Undoubtedly the Lord is trying to make a point for me and mine. It seems like everywhere I look, I am faced with the reoccurring message of letting go.
“Is what you’re trying to hold onto holding you back from something greater?’
“You may feel very secure in the pond that you are in, but God has something awesome and new in store for you, yet, if you are afraid to let Him lead you out of that pond, you will never know that that He has an ocean for you to sail on…Holding onto something that is good for you now, may be the very reason why you don’t have something better.”
And in my own thought process, I continually find myself at war with feelings of anxiety at the thought of losing what is familiar.
Change is scary, at least for creatures of habit like myself.
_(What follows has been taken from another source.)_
{"material": "amorphous Al₀.₉Si₀.₁O₁.₅₅ on GaN", "family": "amorphous insulators on GaN and silicon carbide", "design": {"channel": "GaN", "host": "Al", "guest": "Si", "share": 0.1, "nitrogen": 0}, "what": "one periodic stack of amorphous Al₀.₉Si₀.₁O₁.₅₅ and GaN(0001), with two interfaces", "formula": "Al46Ga120H18N120O88Si5", "method": "Quenched from the melt with the learned potential PET-MAD, and partly relaxed in r²SCAN with the channel's inner planes held. The barriers use this stack's line-up, HSE06 edges for the channel, and dielectric-dependent PBE0 edges for the vibrating glass. The channel is two mirrored halves, whose backs are capped with hydrogen and face each other across a gap.", "check_against_measurements": {"summary": "Barriers for holes were compared with 18 photoemission values from three groups, mostly of simple oxides on GaN. A change of insulator within one group's values was 0.63 eV off, against 1.03 eV for predicting no change, but among the metal oxides alone it was hardly better than predicting no change. Barriers for electrons failed the same check (1.6 eV off, no better than no change), and oxynitrides, the interface's own dipole and the other properties are unchecked.", "properties": {"barrier for holes": {"bar": "missed, with an error in a change of 0.63 eV, where 0.5 was allowed and predicting no change gives 1.03", "least_change_taken_as_resolved": "0.65 eV"}}, "failed": {"barrier for electrons": "an error in a change of 1.63 eV, against a bar of 0.50 and 1.60 for predicting no change"}}, "caveats": ["The hybrid's gaps of these glasses can miss those of real films by about 2 eV either way. Silica's is 9.9 eV against a measured 8.9 (Afanas'ev and Stesmans, 2000), and MgO's barriers on GaN are 2.3 eV for holes and 0.1 for electrons, against a measured 1.2 and 2.8 (Supardan and colleagues, 2019)."], "caution": "Some of these results are doubtful; see the notes after them.", "against_photoemission": "This very pair wasn't compared. In the check's Al₂O₃ on GaN, the insulator's conduction edge over the channel's valence edge is 0.13 eV above the median of 3 series of measurements (whose values span 0.8 eV), and the barrier for holes is within 0.1 eV of the median of 2 series of measurements (whose values span 0.8 eV). This design may miss by another amount.", "quench_ps": 13.8, "barriers_ev": {"electrons": 2.807, "holes": 1.541}, "r2scan_gap_at_one_k_point_ev": 1.967, "largest_force_left_ev_angstrom": 0.067, "structure_from_learned_potential": {"lattice_angstrom": [[9.567, 5.524, 0.0], [-9.567, 5.524, 0.0], [0.0, 0.0, 45.211]], "sites_fractional": [["Ga", 0.9942, 0.5039, 0.6209], ["Ga", 0.169, 0.8395, 0.6198], ["Ga", 0.0057, 0.0076, 0.6182], ["Ga", 0.1722, 0.3396, 0.6159], ["Ga", 0.3261, 0.6643, 0.6256], ["Ga", 0.3339, 0.1712, 0.6175], ["Ga", 0.5024, 0.5193, 0.6217], ["Ga", 0.6726, 0.8437, 0.6218], ["Ga", 0.506, 0.0067, 0.6223], ["Ga", 0.6643, 0.339, 0.6186], ["Ga", 0.8333, 0.6742, 0.6172], ["Ga", 0.8421, 0.1767, 0.6206], ["N", 0.1648, 0.67, 0.608], ["N", 0.3398, 0.0053, 0.6059], ["N", 0.1696, 0.1703, 0.6034], ["N", 0.336, 0.5107, 0.6055], ["N", 0.4977, 0.833, 0.6094], ["N", 0.4985, 0.3447, 0.6074], ["N", 0.6677, 0.6777, 0.6057], ["N", 0.8371, 0.0068, 0.6063], ["N", 0.6731, 0.1753, 0.6068], ["N", 0.8296, 0.5039, 0.6044], ["N", 0.0025, 0.8395, 0.6055], ["N", 0.0037, 0.3426, 0.606], ["Ga", 0.1672, 0.6666, 0.5641], ["Ga", 0.3347, 0.0001, 0.563], ["Ga", 0.1669, 0.1666, 0.5614], ["Ga", 0.3347, 0.5029, 0.563], ["Ga", 0.4988, 0.8321, 0.5649], ["Ga", 0.4999, 0.3357, 0.5632], ["Ga", 0.6661, 0.668, 0.5629], ["Ga", 0.8332, 0.0002, 0.563], ["Ga", 0.6674, 0.1673, 0.5634], ["Ga", 0.8333, 0.5001, 0.5622], ["Ga", 0.0008, 0.8342, 0.5625], ["Ga", 0.9996, 0.3345, 0.5629], ["N", 0.0, 0.5, 0.549], ["N", 0.1667, 0.8333, 0.549], ["N", 0.0, 0.0, 0.549], ["N", 0.1667, 0.3333, 0.549], ["N", 0.3333, 0.6667, 0.549], ["N", 0.3333, 0.1667, 0.549], ["N", 0.5, 0.5, 0.549], ["N", 0.6667, 0.8333, 0.549], ["N", 0.5, 0.0, 0.549], ["N", 0.6667, 0.3333, 0.549], ["N", 0.8333, 0.6667, 0.549], ["N", 0.8333, 0.1667, 0.549], ["Ga", 0.0, 0.5, 0.5057], ["Ga", 0.1667, 0.8333, 0.5057], ["Ga", 0.0, 0.0, 0.5057], ["Ga", 0.1667, 0.3333, 0.5057], ["Ga", 0.3333, 0.6667, 0.5057], ["Ga", 0.3333, 0.1667, 0.5057], ["Ga", 0.5, 0.5, 0.5057], ["Ga", 0.6667, 0.8333, 0.5057], ["Ga", 0.5, 0.0, 0.5057], ["Ga", 0.6667, 0.3333, 0.5057], ["Ga", 0.8333, 0.6667, 0.5057], ["Ga", 0.8333, 0.1667, 0.5057], ["N", 0.1667, 0.6667, 0.4915], ["N", 0.3333, 1.0, 0.4915], ["N", 0.1667, 0.1667, 0.4915], ["N", 0.3333, 0.5, 0.4915], ["N", 0.5, 0.8333, 0.4915], ["N", 0.5, 0.3333, 0.4915], ["N", 0.6667, 0.6667, 0.4915], ["N", 0.8333, 1.0, 0.4915], ["N", 0.6667, 0.1667, 0.4915], ["N", 0.8333, 0.5, 0.4915], ["N", 0.0, 0.8333, 0.4915], ["N", 1.0, 0.3333, 0.4915], ["Ga", 0.1667, 0.6667, 0.4483], ["Ga", 0.3333, 1.0, 0.4483], ["Ga", 0.1667, 0.1667, 0.4483], ["Ga", 0.3333, 0.5, 0.4483], ["Ga", 0.5, 0.8333, 0.4483], ["Ga", 0.5, 0.3333, 0.4483], ["Ga", 0.6667, 0.6667, 0.4483], ["Ga", 0.8333, 1.0, 0.4483], ["Ga", 0.6667, 0.1667, 0.4483], ["Ga", 0.8333, 0.5, 0.4483], ["Ga", 0.0, 0.8333, 0.4483], ["Ga", 1.0, 0.3333, 0.4483], ["N", 0.0, 0.5, 0.4341], ["N", 0.1667, 0.8333, 0.4341], ["N", 0.0, 0.0, 0.4341], ["N", 0.1667, 0.3333, 0.4341], ["N", 0.3333, 0.6667, 0.4341], ["N", 0.3333, 0.1667, 0.4341], ["N", 0.5, 0.5, 0.4341], ["N", 0.6667, 0.8333, 0.4341], ["N", 0.5, 0.0, 0.4341], ["N", 0.6667, 0.3333, 0.4341], ["N", 0.8333, 0.6667, 0.4341], ["N", 0.8333, 0.1667, 0.4341], ["Ga", 0.0, 0.5, 0.3908], ["Ga", 0.1667, 0.8333, 0.3908], ["Ga", 0.0, 0.0, 0.3908], ["Ga", 0.1667, 0.3333, 0.3908], ["Ga", 0.3333, 0.6667, 0.3908], ["Ga", 0.3333, 0.1667, 0.3908], ["Ga", 0.5, 0.5, 0.3908], ["Ga", 0.6667, 0.8333, 0.3908], ["Ga", 0.5, 0.0, 0.3908], ["Ga", 0.6667, 0.3333, 0.3908], ["Ga", 0.8333, 0.6667, 0.3908], ["Ga", 0.8333, 0.1667, 0.3908], ["N", 0.1667, 0.6667, 0.3767], ["N", 0.3333, 1.0, 0.3767], ["N", 0.1667, 0.1667, 0.3767], ["N", 0.3333, 0.5, 0.3767], ["N", 0.5, 0.8333, 0.3767], ["N", 0.5, 0.3333, 0.3767], ["N", 0.6667, 0.6667, 0.3767], ["N", 0.8333, 1.0, 0.3767], ["N", 0.6667, 0.1667, 0.3767], ["N", 0.8333, 0.5, 0.3767], ["N", 0.0, 0.8333, 0.3767], ["N", 1.0, 0.3333, 0.3767], ["H", 0.3333, 1.0, 0.3541], ["H", 0.1667, 0.1667, 0.3541], ["H", 0.3333, 0.5, 0.3541], ["H", 0.5, 0.8333, 0.3541], ["H", 0.6667, 0.6667, 0.3541], ["H", 0.6667, 0.1667, 0.3541], ["H", 0.8333, 0.5, 0.3541], ["H", 0.0, 0.8333, 0.3541], ["H", 1.0, 0.3333, 0.3541], ["Ga", 0.995, 0.4922, 0.002], ["Ga", 0.1635, 0.8307, 0.0009], ["Ga", 0.0016, 0.0042, 0.9989], ["Ga", 0.1627, 0.3292, 0.001], ["Ga", 0.3316, 0.6602, 0.0053], ["Ga", 0.3275, 0.16, 0.999], ["Ga", 0.4976, 0.4915, 0.9954], ["Ga", 0.6767, 0.8349, 0.9965], ["Ga", 0.5016, 0.9935, 0.9989], ["Ga", 0.6601, 0.3294, 0.002], ["Ga", 0.832, 0.66, 0.9983], ["Ga", 0.8303, 0.1682, 0.0034], ["N", 0.1654, 0.6625, 0.0143], ["N", 0.334, 0.9945, 0.0132], ["N", 0.166, 0.1641, 0.0148], ["N", 0.3361, 0.4965, 0.0137], ["N", 0.5034, 0.8263, 0.0126], ["N", 0.4929, 0.3282, 0.0141], ["N", 0.6642, 0.6631, 0.0111], ["N", 0.8328, 0.9982, 0.014], ["N", 0.6595, 0.1629, 0.0155], ["N", 0.8293, 0.4962, 0.015], ["N", 0.9951, 0.832, 0.0132], ["N", 0.9978, 0.332, 0.0165], ["Ga", 0.1658, 0.6662, 0.0582], ["Ga", 0.3342, 0.0002, 0.0569], ["Ga", 0.1667, 0.1659, 0.0575], ["Ga", 0.3346, 0.4983, 0.0575], ["Ga", 0.5023, 0.8339, 0.0573], ["Ga", 0.4985, 0.3328, 0.057], ["Ga", 0.6657, 0.6659, 0.0558], ["Ga", 0.8334, 0.9989, 0.0573], ["Ga", 0.6655, 0.1665, 0.0581], ["Ga", 0.8324, 0.4998, 0.0578], ["Ga", 0.9985, 0.8334, 0.0568], ["Ga", 0.0001, 0.3334, 0.0586], ["N", 0.0, 0.5, 0.0716], ["N", 0.1667, 0.8333, 0.0716], ["N", 0.0, 0.0, 0.0716], ["N", 0.1667, 0.3333, 0.0716], ["N", 0.3333, 0.6667, 0.0716], ["N", 0.3333, 0.1667, 0.0716], ["N", 0.5, 0.5, 0.0716], ["N", 0.6667, 0.8333, 0.0716], ["N", 0.5, 0.0, 0.0716], ["N", 0.6667, 0.3333, 0.0716], ["N", 0.8333, 0.6667, 0.0716], ["N", 0.8333, 0.1667, 0.0716], ["Ga", 0.0, 0.5, 0.1149], ["Ga", 0.1667, 0.8333, 0.1149], ["Ga", 0.0, 0.0, 0.1149], ["Ga", 0.1667, 0.3333, 0.1149], ["Ga", 0.3333, 0.6667, 0.1149], ["Ga", 0.3333, 0.1667, 0.1149], ["Ga", 0.5, 0.5, 0.1149], ["Ga", 0.6667, 0.8333, 0.1149], ["Ga", 0.5, 0.0, 0.1149], ["Ga", 0.6667, 0.3333, 0.1149], ["Ga", 0.8333, 0.6667, 0.1149], ["Ga", 0.8333, 0.1667, 0.1149], ["N", 0.1667, 0.6667, 0.1291], ["N", 0.3333, 1.0, 0.1291], ["N", 0.1667, 0.1667, 0.1291], ["N", 0.3333, 0.5, 0.1291], ["N", 0.5, 0.8333, 0.1291], ["N", 0.5, 0.3333, 0.1291], ["N", 0.6667, 0.6667, 0.1291], ["N", 0.8333, 1.0, 0.1291], ["N", 0.6667, 0.1667, 0.1291], ["N", 0.8333, 0.5, 0.1291], ["N", 0.0, 0.8333, 0.1291], ["N", 1.0, 0.3333, 0.1291], ["Ga", 0.1667, 0.6667, 0.1723], ["Ga", 0.3333, 1.0, 0.1723], ["Ga", 0.1667, 0.1667, 0.1723], ["Ga", 0.3333, 0.5, 0.1723], ["Ga", 0.5, 0.8333, 0.1723], ["Ga", 0.5, 0.3333, 0.1723], ["Ga", 0.6667, 0.6667, 0.1723], ["Ga", 0.8333, 1.0, 0.1723], ["Ga", 0.6667, 0.1667, 0.1723], ["Ga", 0.8333, 0.5, 0.1723], ["Ga", 0.0, 0.8333, 0.1723], ["Ga", 1.0, 0.3333, 0.1723], ["N", 0.0, 0.5, 0.1865], ["N", 0.1667, 0.8333, 0.1865],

At the same time, I can appreciate the fact that remaining stagnant doesn’t automatically equal safety.
Have you ever heard the expression, “familiarity breeds contempt”? I wonder if that’s the place that I currently find myself in. Has my inability to accept change and my outright defiance towards something new caused me to settle into an unpleasant place? I feel like Oscar the Grouch…”this is MY house….these are MY things…this is MY LIFE! And you can’t make me move on!”
Thankfully my deeply rooted faith wouldn’t let me keep my mad face on for too long. I turned to one of my favorite books in Scripture for some help:
“But forget all that—
it is nothing compared to what I am going to do.
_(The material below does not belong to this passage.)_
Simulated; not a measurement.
{"formula": "ZrF4", "space_group": "C2/c", "property": "band gap under pressure", "method": {"name": "r²SCAN, from cells of slightly less and more volume with the shape and atoms relaxed, at 0 K", "program": "dft", "known_error": "In our tests of r²SCAN on nine mostly stiff crystals without moments, the gap's dE/d ln V was on average 1.0 eV from the measured one and its dE/dP 7 meV per GPa, though a soft crystal's error per GPa can be many times that."}, "notes": ["The remaining notes are on the crystal's structure and ground state.", "A real form can lie above another if it is made at high pressure or temperature. DFT can also misrank two forms, as r²SCAN puts rutile above anatase, and hcp Co above bcc.", "The gap of a halide in r²SCAN is typically 25 to 35% too narrow, by our tests."], "structure": {"cell": {"a": 11.826, "b": 9.976, "c": 7.729, "beta": 126.15}, "sites": [["Zr", "4e", 0, 0.214, 0.25], ["Zr", "8f", 0.2053, 0.4287, 0.8328], ["F", "4c", 0.25, 0.25, 0], ["F", "4e", 0, 0.6068, 0.25], ["F", "8f", 0.1095, 0.2925, 0.5754], ["F", "8f", 0.1172, 0.0541, 0.4556], ["F", "8f", 0.1183, 0.3794, 0.2827], ["F", "8f", 0.1232, 0.1534, 0.1502], ["F", "8f", 0.2121, 0.4707, 0.1063]], "relaxed_in": "r²SCAN", "starting_structure": "a calculated one from the Materials Project"}, "values": {"gap_slope_with_pressure_meV_per_GPa": 21.7, "gap_slope_with_log_volume_eV": -2.96, "least_direct_gap_slope_with_log_volume_eV": -2.95, "hydrostatic_bulk_modulus_GPa": 137}, "ground_state": {"method": "r²SCAN", "program": "dft", "energy_above_hull_meV_per_atom": 6, "band_gap_eV": 5.47, "magnetic_order": "none"}, "notes_on_the_results": {"notes": ["With 2% less and more volume (steps of 0.02 in ln V), and the shape and atoms relaxed, the pressure changes by +2.84 and −2.62 GPa, which is a bulk modulus of 137 GPa. Each 1% of volume changes a by 0.32%, b by 0.23% and c by 0.28%, and the angles too.", "The r²SCAN gap changes by +59 meV when squeezed and by −59 meV when stretched, so dE/d ln V is −2.96 eV and dE/dP is 21.7 meV per GPa.", "The least direct gap changes by +61 meV when squeezed and by −57 meV when stretched, so its dE/d ln V is −2.95 eV and its dE/dP is 21.6 meV per GPa.", "The remaining notes are on the crystal's structure and ground state.", "The crystal lies 6 meV per atom above another structure of this formula, a measured one (COD 2019609) in space group P2_1/c."]}, "run_times": {"this_property": ["r²SCAN relaxation in a fixed cell, 7 runs (30 atoms, 120 k-points): from 24 s to 47 s (both of those: 4 steps) on 16 vCPUs, summing to 3.5 min.", "r²SCAN single point with band energies, 3 runs (30 atoms, 3×3×3 k-mesh, bands at 49 k-points): 10 to 12 s each on 16 vCPUs (AMD EPYC), summing to 33 s.", "Together these used 65 vCPU-minutes."]}}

For I am about to do something new.
See, I have already begun! Do you not see it?
I will make a pathway through the wilderness.
I will create rivers in the dry wasteland.”
(Isaiah 43:18-19 NLT)
I don’t want to be the girl who is so busy looking backwards that I completely miss what is right in front of my face. Some of life’s circumstances look bleak and downright awful…to the point that you can’t possibly see any good ever coming from it. However, we are getting this story one page at a time while God is working with the whole book so doesn’t it make sense to trust His plans over our own?